Thursday, May 2

US Citizen Sentenced to Jail by North Korea

Pae Jun-Ho, a US Citizen known in the country as Kenneth Bae, has been handed down a sentence of 15 years with hard labour by North Korea for allegedly carrying out “hostile acts” against the government, according to the official Korea Central News Agency on Thursday.

Only last week, the North Korean media said that Mr Pae had confessed to committing crimes against North Korea, aimed to overthrow the government. But, Pyongyang did not specify the basis of the crimes allegedly commited by Bae, who is believed to be a tour operator of Korean descent.

“The Supreme Court sentenced him to 15 years of compulsory labour for his crime,” KCNA said on Thursday.

He was arrested in November last year as he entered the northeastern port city of Rason, a special economic zone near North Korea’s border with China.

Earlier this week, the United States had urged North Korea to free the detainee on “humanitarian grounds.”

On Monday, deputy acting State Department spokesman Patrick Ventrell said, “The welfare of US citizens is a critical and top priority for this department.
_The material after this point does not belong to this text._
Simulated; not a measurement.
{"formula": "Ba6PtIn2", "space_group": "P2_1/c", "property": "orbital make-up of the electronic states", "method": {"name": "r²SCAN, with Löwdin's projections of the states", "program": "our DFT code", "known_error": "In our tests on 61 crystals, our DFT code and VASP agreed within 0.05 eV on a centre and 1 point on a share nine times in ten, but another choice of orbitals often changes a share by 10 to 60% of itself, and typically moves a centre by 0.1 eV, or by 0.3 for an early metal's d and 0.7 for a metal's p."}, "notes": ["Our DFT code projects the states on free atoms' orbitals, made orthogonal by Löwdin's method, and our own script averages over energy, so counts and shares are approximate.", "A shell's centre is the mean energy of the middle 80% of its filled states, over all its element's atoms, and its marks are the means around their 10% and 90% points. Its count includes its share of the bonds, so a formally empty shell has one too.", "Energies are from the Fermi level, and states are counted down to −12 eV, or −17 for Ba 5p, In 5s and In 5p. A shell may have gaps between its marks, so its centre is a mean and needn't be a level. Weight in a distant band can pull a mark far out, and the centre too.", "Densities of states are of both spins, and are converged to about 5%, except beside narrow peaks and in dips. Those at the Fermi level are averaged over about 0.1 eV, so beside a steep edge they take in its tail.", "The rest of the states lies in shells that aren't named, such as most elements' outer s, or in no orbital, as between the atoms. Most metals' empty p shells aren't projected on, so their neighbours' counts and shares take in part of that weight.", "The empty d shell of Ba is projected on for the shares, and not for the counts.", "The d shell of Ba is wide enough to take in part of the neighbours' states, so its weight at the Fermi level can be too high.", "These states are calculated without spin–orbit coupling, which would split Ba 5p, In 5p and Pt 5d.", "The remaining notes are on the crystal's structure and ground state.", "r²SCAN can give a metal moments that are too large, or that the real one lacks, and can choose the wrong order."], "structure": {"cell": {"a": 8.062, "b": 9.066, "c": 14.201, "beta": 124.18}, "sites": [["Ba", "4e", 0.1113, 0.1926, 0.4415], ["Ba", "4e", 0.2633, 0.6724, 0.4439], ["Ba", "4e", 0.3606, 0.029, 0.2504], ["Pt", "2a", 0, 0, 0], ["In", "4e", 0.2132, 0.1004, 0.7481]], "relaxed_in": "r²SCAN", "starting_structure": "a calculated one from the Alexandria database"}, "values": {"filled_shells": {"Ba 5p": {"electrons_per_atom": 6.0, "centre_eV": -14.42, "lower_mark_eV": -14.7, "upper_mark_eV": -14.2}, "Pt 5d": {"electrons_per_atom": 9.5, "centre_eV": -3.22, "lower_mark_eV": -3.3, "upper_mark_eV": -3.1}, "In 5s": {"electrons_per_atom": 1.7, "centre_eV": -4.89, "lower_mark_eV": -5.3, "upper_mark_eV": -3.7}, "In 5p": {"electrons_per_atom": 3.3, "centre_eV": -0.74, "lower_mark_eV": -2.6, "upper_mark_eV": -0.2}}, "states_at_the_fermi_level_per_eV_per_atom": 0.57, "mean_states_per_eV_per_atom_in_ranges_from_the_fermi_level": {"−1.5 to 0 eV": 0.83, "−0.3 to 0 eV": 0.71, "0 to 0.3 eV": 0.68, "0 to 1.5 eV": 1.27}, "shares_at_the_fermi_level_percent": {"Ba 5d": 49, "In 5p": 37, "Pt 5d": 1, "In 5s": 1, "the rest": 12}, "states_at_the_fermi_level_per_eV_per_atom_of_its_element": {"Ba 5d": 0.42, "Pt 5d": 0.043, "In 5s": 0.019, "In 5p": 0.95}}, "ground_state": {"method": "r²SCAN", "program": "our DFT code", "energy_above_hull_meV_per_atom": 31, "magnetic_order": "ferromagnetic"}, "notes_on_the_results": {"notes": ["Within 1.5 eV of the Fermi level the density of states, per eV and atom and averaged over about 0.1 eV, is highest (1.74) at +0.95 eV. Within 1.5 eV of the Fermi level it is lowest (0.43) at the lower end of that range."]}, "run_times": {"this_property": ["Our DFT code, r²SCAN single point with density of states, 2 runs (18 atoms, 60 k-points, 384-point k-mesh for the density of states, spin-polarised): 17 min each on 16 vCPUs.", "Of these, the runs added for the analysis of the shells (methods run: r²SCAN) used 4.6 vCPU-hours.", "Of these, the runs added for the analysis of the Fermi level (methods run: r²SCAN) used 4.4 vCPU-hours.", "A calculation may also rest on runs that weren't added for it."]}}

We call on the DPRK to release Kenneth Bae immediately on humanitarian grounds.”

The sentence comes at a time when there is high tension between North Korea and the United States after the UN expanded sanctions against the communist state in March, in the wake of its nuclear test in February and long-range rocket launch in December.
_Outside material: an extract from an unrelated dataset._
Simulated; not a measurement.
{"formula": "CaAg2InF8", "space_group": "P2/m", "property": "relaxed structure and formation energy", "method": {"name": "r²SCAN", "program": "dft", "known_error": "On oxides and halides in our tests, it missed measured formation enthalpies by 0.07 eV per atom and volumes by 1% on average. Its competing phases and elements may have used one too. Put on one zero, their energies agreed within 0.13 meV per atom in nine of ten, but about one magnetic run in fifty ended in another state."}, "notes": ["The hull is built from a list of measured and predicted phases of these elements, in the same method. Most of those were relaxed by a learned potential and then loosely by DFT, which in a few left the potential's cell as it was.", "In our tests the cohesive energies of 22 transition metals missed by 0.4 eV per atom on average, and a compound carries its elements' errors in proportion.", "The states at the Fermi level are averaged over about 0.1 eV.", "A label such as F1 counts that element's sites, in the structure's order.", "The formation energy is relative to fcc Ag, fcc Ca, tetragonal In and F₂ molecules.", "Our list of phases has no other structure of this formula, so none was compared.", "Without a U, r²SCAN can turn an insulating oxide or halide with moments into a metal.", "r²SCAN can give a metal moments that are too large, or that the real one lacks, and can choose the wrong order."], "caution": "Some of these results are doubtful; see the notes after them.", "structure": {"cell": {"a": 5.508, "b": 3.916, "c": 7.415, "beta": 92.96}, "sites": [["Ag", "2m", 0.4986, 0, 0.7496], ["Ca", "1b", 0, 0.5, 0], ["In", "1f", 0, 0.5, 0.5], ["F", "2m", 0.2227, 0, 0.5126], ["F", "2m", 0.2465, 0, 0.0111], ["F", "2n", 0.2255, 0.5, 0.7415], ["F", "2n", 0.2329, 0.5, 0.28]], "relaxed_in": "r²SCAN", "before_relaxation": {"source": "a calculated one from the Alexandria database", "space_group": "P-1", "cell": {"a": 4.015, "b": 5.609, "c": 7.522, "alpha": 86.39, "beta": 89.93, "gamma": 88.94}, "sites": [["Ag", "2i", 0.4953, 0.5018, 0.7499], ["Ca", "1a", 0, 0, 0], ["In", "1b", 0, 0, 0.5], ["F", "2i", 0.021, 0.231, 0.7177], ["F", "2i", 0.023, 0.225, 0.2562], ["F", "2i", 0.4766, 0.7774, 0.5151], ["F", "2i", 0.4923, 0.7579, 0.0145]]}}, "values": {"formation_energy_eV_per_atom": -2.493, "energy_above_hull_meV_per_atom": 42, "cohesive_energy_eV_per_atom": 3.93, "band_gap_eV": 0.0, "states_at_fermi_level_per_eV_per_atom": 0.25, "unenhanced_sommerfeld_coefficient_mJ_per_K2_per_mol_of_atoms": 0.59, "density_g_per_cm3": 5.43, "volume_Å3_per_atom": 13.31, "magnetic_order": "ferromagnetic", "kind_of_order_is_decided_in_this_method": false, "net_moment_μB_per_formula_unit": 1.0, "dimensions_of_bonding": 3, "is_polar": false, "nearest_neighbours_Å": {"In–F": 2.13, "Ag–F": 2.2, "Ca–F": 2.34}, "neighbours": {"Ag": "8 F at 2.20 to 2.54 Å [AgF₈ cube]", "Ca": "8 F (2 at 2.34 and 6 at 2.38 Å) [CaF₈ cube]", "In": "8 F (4 at 2.13 and 4 at 2.31 Å) [InF₈ cube]", "F1": "2 Ag at 2.26 and 2.54 Å and 2 In at 2.31 Å", "F2": "2 Ag at 2.20 and 2.44 Å and 2 Ca at 2.38 Å", "F3 and F4": "1 In at 2.13 Å, 1 Ca at 2.34 to 2.38 Å and 2 Ag at 2.47 Å"}, "shortest_distances_of_other_pairs_Å": {"Ag–Ag": 3.7, "Ca–In": 3.71, "Ag–In": 3.78, "Ag–Ca": 3.79, "Ca–Ca": 3.92, "In–In": 3.92}, "lowest_mixture_of_other_formulas": [{"formula": "CaAgF4", "space_group": "I4/mcm", "share_of_atoms": 0.5, "formation_energy_eV_per_atom": -2.798, "structure_is_by_analogy": true}, {"formula": "Ag2InF5", "space_group": "Pnma", "share_of_atoms": 0.333, "formation_energy_eV_per_atom": -2.009, "structure_is_from": "Alexandria"}, {"formula": "InF3", "space_group": "R-3c", "share_of_atoms": 0.167, "formation_energy_eV_per_atom": -2.804, "structure_is_from": "the Materials Project"}], "energy_above_that_mixture_meV_per_atom": 42}, "notes_on_the_results": {"notes": ["DFT reaches this structure both by itself and after a learned potential has taken the relaxation's first steps. No distortion of lower symmetry was looked for, except any that an order of spins or orbitals brings, so the crystal may be unstable against one.", "The crystal's relaxation began in space group P-1 with 12 atoms in the primitive cell, and ended within 0.03 Å of the higher symmetry of space group P2/m.", "Through its 8 F, Ag shares edges with 4 Ag, 4 Ca and 4 In. Through its 8 F, Ca shares edges with 8 Ag, 2 Ca and 2 In. Through its 8 F, In shares edges with 8 Ag, 2 Ca and 2 In.", "The magnetic order is undecided, since the lowest states are too close to rank with confidence.", "Any gap is under 0.05 eV. Its Fermi level lies about 0.2 eV below a gap of about 2.3 eV, with 1 hole between them for every 12 atoms."]}, "run_times": {"relaxation_and_ground_state": ["The learned potential PET-MAD, first guess at the structure, which DFT may not use (12 atoms): 18 s on 4 vCPUs (AMD EPYC).", "r²SCAN single point, 2 runs (12 atoms, 60 k-points, spin-polarised): 16 to 17 s each on 4 vCPUs (AMD EPYC).", "r²SCAN single point, 23 runs (light settings): from 10 s (12 atoms, 168 k-points) to 30 s (48 atoms, 48 k-points, spin-polarised) on 16 vCPUs (AMD EPYC), summing to 6.1 min.", "r²SCAN relaxation, 11 runs: from 18 s (12 atoms, 96 k-points, spin-polarised, 6 steps) to 2.0 min (24 atoms, 126 k-points, spin-polarised, 8 steps) on 16 vCPUs (AMD EPYC), summing to 10 min.", "r²SCAN single point with band energies, 3 runs (12 atoms, 640 k-points, spin-polarised): from 30 s (bands at 29 k-points) to 47 s (bands at 679 k-points) on 16 vCPUs (AMD EPYC), summing to 1.9 min.", "Together these used 4.9 vCPU-hours."]}}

Do-Hee-Yoon, a Seoul-based activist, told AFP new agency that he suspects Bae was arrested because he took photographs of suffering children in the country in order to appeal for aid outside.
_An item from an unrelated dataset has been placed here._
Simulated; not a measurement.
{"formula": "AuInSe2", "space_group": "I-42m", "property": "surface energy and band edges", "of": {"face": "(1 0 3)", "termination": "Se, with In at 0.59 Å beneath it as cut"}, "method": {"name": "r²SCAN+rVV10 on a slab, with HSE06 for the band edges that are marked so", "program": "dft", "known_error": "In our tests on ten faces, ionisation energies were on average 0.4 eV off in HSE06 and 0.8 in r²SCAN, and up to 1.1 and 1.7 too low (MgO), and seven faces' affinities 0.3 and 0.4 eV off on average, and up to 0.9 and 1.2; the surface energy is untested."}, "notes": ["The band edges are the crystal's own, and leave out the face's states in the gap.", "The cut breaks 3.2 In–Se (2.65 Å) bonds per nm², besides 1.6 Au–Au (2.85 Å) contacts, for the two new faces together.", "The slab is bare and stoichiometric. A learned potential (PET-OMat) chose its cut and starting positions, from which r²SCAN+rVV10 relaxed it, with its middle held. A reconstruction may have been missed.", "The remaining notes are on the crystal's structure and ground state.", "The gap in r²SCAN+rVV10 is typically 20 to 30% too narrow, by our tests.", "With spin–orbit coupling a gap in r²SCAN+rVV10 is usually too narrow, so it needn't be nearer the real one than the gap without."], "structure": {"cell": {"a": 5.805, "c": 13.158}, "sites": [["Au", "4e", 0, 0, 0.1083], ["In", "4d", 0, 0.5, 0.25], ["Se", "8i", 0.2061, 0.2061, 0.3745]], "relaxed_in": "r²SCAN+rVV10", "starting_structure": "a calculated one from the Open Quantum Materials Database", "slab": {"atoms": 40, "thickness_A": 17.5, "surface_cell": {"a": 5.81, "b": 11.29, "gamma": 104.9}}}, "values": {"surface_energy_J_per_m2": 0.44, "ionisation_energy_eV": 6.03, "electron_affinity_eV": 4.23, "ionisation_energy_hse06_eV": 6.33, "electron_affinity_hse06_eV": 4.0, "gap_at_face_eV": 1.51, "filled_surface_states_above_valence_top_eV": 0.28, "tensile_surface_stress_averaged_over_directions_N_per_m": 0.1, "outer_atoms_move_out_from_slab_middle_A": {"Se": -0.06}}, "ground_state": {"method": "r²SCAN+rVV10", "program": "dft", "energy_above_hull_meV_per_atom": 16, "magnetic_order": "none"}, "notes_on_the_results": {"notes": ["The values leave out spin–orbit coupling, which takes the crystal's gap from 1.80 to 1.68 eV, and can move both band edges."]}, "run_times": {"this_property": ["The learned potential PET-OMat, first guess at the structure, which DFT may not use (8 atoms): 6 s on 4 vCPUs (AMD EPYC).", "The learned potential PET-OMat, screening and relaxations of candidate slabs, 3 runs (at most 128 atoms): from 51 s (1 face) to 2.8 min (12 faces) on 16 vCPUs, summing to 4.6 min.", "r²SCAN+rVV10 relaxation in a fixed cell (16 atoms, 9 k-points, cell with vacuum, 4 steps): 33 s on 4 vCPUs (Intel Xeon).", "r²SCAN+rVV10 relaxation in a fixed cell, 5 runs (cell with vacuum): from 14 s (24 atoms, 9 k-points, 2 steps) to 41 s (64 atoms, 3 k-points, 5 steps) on 16 vCPUs, summing to 2.5 min.", "r²SCAN+rVV10 single point, 6 runs: from 11 s (8 atoms, 4×4×4 k-mesh) to 47 s (24 atoms, 16 k-points, cell with vacuum) on 4 vCPUs (Intel Xeon), summing to 2.7 min.", "r²SCAN+rVV10 single point, 6 runs (cell with vacuum): from 10 s (40 atoms, 3 k-points) to 40 s (64 atoms, 8 k-points) on 16 vCPUs, summing to 2.4 min.", "r²SCAN+rVV10 single point with band energies, 3 runs (cell with vacuum): from 11 s (24 atoms, 16 k-points, bands at 17 k-points) to 5.4 min (64 atoms, 8 k-points, bands at 22 k-points) on 16 vCPUs, summing to 7.3 min.", "r²SCAN+rVV10 single point with band energies, 2 runs (8 atoms, bands at 1 k-point): 9 s (32 k-points) and 12 s (75 k-points) on 4 vCPUs (Intel Xeon).", "HSE06 single point with band energies (8 atoms, 75 k-points, bands at 4 k-points): 15 s on 16 vCPUs (AMD EPYC).", "HSE06 single point, 3 runs (cell with vacuum): from 21 s (16 atoms, 9 k-points) to 79 s (24 atoms, 9 k-points) on 16 vCPUs, summing to 2.7 min.", "Together these used 5.5 vCPU-hours.", "These runs were for 3 cuts of its faces together."]}}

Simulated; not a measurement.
{"formula": "C17H11NO", "space_group": "P-1", "property": "effective masses", "method": {"name": "r²SCAN+rVV10 without spin–orbit coupling or phonons, as the bare bands' conductivity masses, averaged over each edge's carriers at 300 K", "program": "The DFT code and BoltzTraP2 26.3.1"}, "notes": ["A carrier's mass is the harmonic mean over directions.", "The distance to the next band is the least at one k-point, among the states within 0.1 eV of the edge.", "A density-of-states mass gives the effective density of states at 300 K, and can lie under the conductivity mass where a band isn't parabolic.", "Values are capped at 50 mₑ. A heavier mass is only rough, and the interpolation's noise can make it far too light.", "Coordinates of k are in the reciprocal axes of the conventional cell.", "The remaining notes are on the crystal's structure and ground state.", "In a crystal of molecules, the gap in r²SCAN+rVV10 was typically 35 to 45% narrower than by G₀W₀ in our tests."], "values": {"electron_mass_mₑ": 3.2, "electron_masses_by_direction_mₑ": {"at 17° from the normal to the ac plane": 2.4, "at 20° from a": 3.0, "at 14° from the normal to the ab plane": 5.7}, "electron_density_of_states_mass_mₑ": 2.4, "effective_density_of_conduction_states_at_300_K_per_cm3": 9.6e+19, "conduction_bottom_at": "zone-boundary point k = (0.5, 0.5, 0.5)", "distance_to_the_next_conduction_band_eV": 0.05, "hole_mass_mₑ": 7.8, "hole_masses_by_direction_mₑ": {"at 9° from a": 4.7, "at 13° from the normal to the ac plane": 6.5, "at 7° from the normal to the ab plane": "over 50"}, "hole_density_of_states_mass_mₑ": 6.1, "effective_density_of_valence_states_at_300_K_per_cm3": 3.8e+20, "valence_top_at": "zone-boundary point k = (0.5, 0.5, 0)", "distance_to_the_next_valence_band_eV": 0.0}, "structure": {"cell": {"a": 3.819, "b": 10.686, "c": 14.723, "alpha": 74.14, "beta": 86.53, "gamma": 83.34}, "sites": [["C", "2i", 0.0243, 0.0347, 0.2071], ["C", "2i", 0.0298, 0.3965, 0.4184], ["C", "2i", 0.079, 0.3888, 0.3251], ["C", "2i", 0.0825, 0.5109, 0.752], ["C", "2i", 0.1163, 0.9366, 0.2884], ["C", "2i", 0.1145, 0.5024, 0.8452], ["C", "2i", 0.1262, 0.0156, 0.1192], ["C", "2i", 0.1768, 0.2966, 0.4917], ["C", "2i", 0.2799, 0.2796, 0.3067], ["C", "2i", 0.3068, 0.8206, 0.2823], ["C", "2i", 0.3181, 0.9002, 0.1122], ["C", "2i", 0.314, 0.3801, 0.8846], ["C", "2i", 0.3736, 0.1879, 0.4732], ["C", "2i", 0.4099, 0.8008, 0.1939], ["C", "2i", 0.3933, 0.3203, 0.8122], ["C", "2i", 0.4242, 0.1802, 0.3804], ["C", "2i", 0.4318, 0.3358, 0.9776], ["H", "2i", 0.0169, 0.5746, 0.8818], ["H", "2i", 0.0383, 0.95, 0.3575], ["H", "2i", 0.0567, 0.0925, 0.056], ["H", "2i", 0.1315, 0.5207, 0.5666], ["H", "2i", 0.1268, 0.8746, 0.7889], ["H", "2i", 0.1353, 0.303, 0.5639], ["H", "2i", 0.3251, 0.2736, 0.2344], ["H", "2i", 0.3748, 0.744, 0.3458], ["H", "2i", 0.402, 0.8879, 0.0433], ["H", "2i", 0.4199, 0.9033, 0.635], ["H", "2i", 0.4914, 0.1106, 0.5305], ["O", "2i", 0.2523, 0.4005, 0.7321], ["N", "2i", 0.4707, 0.6978, 0.9456]], "relaxed_in": "r²SCAN+rVV10", "starting_structure": "a measured one from the Crystallography Open Database"}, "ground_state": {"method": "r²SCAN+rVV10", "program": "dft", "energy_above_hull_meV_per_atom": 231, "magnetic_order": "none"}, "notes_on_the_results": {"notes": ["The valence band comes within 0.02 eV of its top at the zone-boundary point k = (0.5, 0.5, 0.5) too.", "Holes, whose edge lies at the zone-boundary point k = (0.5, 0.5, 0): 4.69 mₑ at 9° from a, 6.46 at 13° from the normal to the ac plane and 54 at 7° from the normal to the ab plane, with a harmonic mean of 7.76. Their band comes within 0.02 eV of that edge at the zone-boundary point k = (0.5, 0.5, 0.5), where the gap counts as direct. Their density-of-states mass, with all bands and valleys, is 6.07 mₑ. At the edge's own wavevector, the next band lies 0.07 eV lower. Among the states within 0.1 eV of the edge, that vertical distance falls to zero.", "The remaining notes are on the crystal's structure and ground state.", "Its volume ends 9% smaller than in the measured structure from which it began. The calculation leaves out thermal and zero-point expansion."], "on_the_method": {"known_error": "We have no test on crystals of molecules or on bands as narrow as its electrons' and holes', whose masses depend strongly on the functional, and whose real carriers often hop as small polarons."}}, "run_times": {"this_property": ["r²SCAN+rVV10 single point with band energies, 5 runs (60 atoms, 20 k-points): from 13 s (bands at 1 k-point) to 96 s (bands at 320 k-points) on 16 vCPUs, summing to 3.1 min.", "BoltzTraP2, band interpolation and Boltzmann transport (60 atoms, 4 bands, 204 irreducible k-points): 3 s on 4 vCPUs (AMD EPYC).", "Together these used 50 vCPU-minutes."]}}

It has been indicated by observers that Pyongyang could use the convicted American as a “political bargaining” chip , as US officials have stood their grounds on the fact that Bae entered the country legally.

This is not the first time North Korea would arrest a US citizen, as they have arrested several others in recent years, including journalists and Christians accused of proselytism.

Their releases were strongly initiated by the intervention from high-profile American figures.

In 2009, former president Bill Clinton went on a mercy mission to North Korea, and won the release of US television journalists Laura Long and Euna Lee, who were jailed after wandering across the North-Korea border with China.

Then, in 2010, American national Aijalon Mahli Gomes, who was sentenced to eight years of hard labour for illegally crossing into the North from China, was freed after former US president Jimmy Carter negotiated his release.

The release of Eddie Yong-Su, a California based business man, who had been detained for apparent missionary activities, was secured by a US Delegation led by Robert King, the US special envoy for human rights and humanitarian issues in 2011.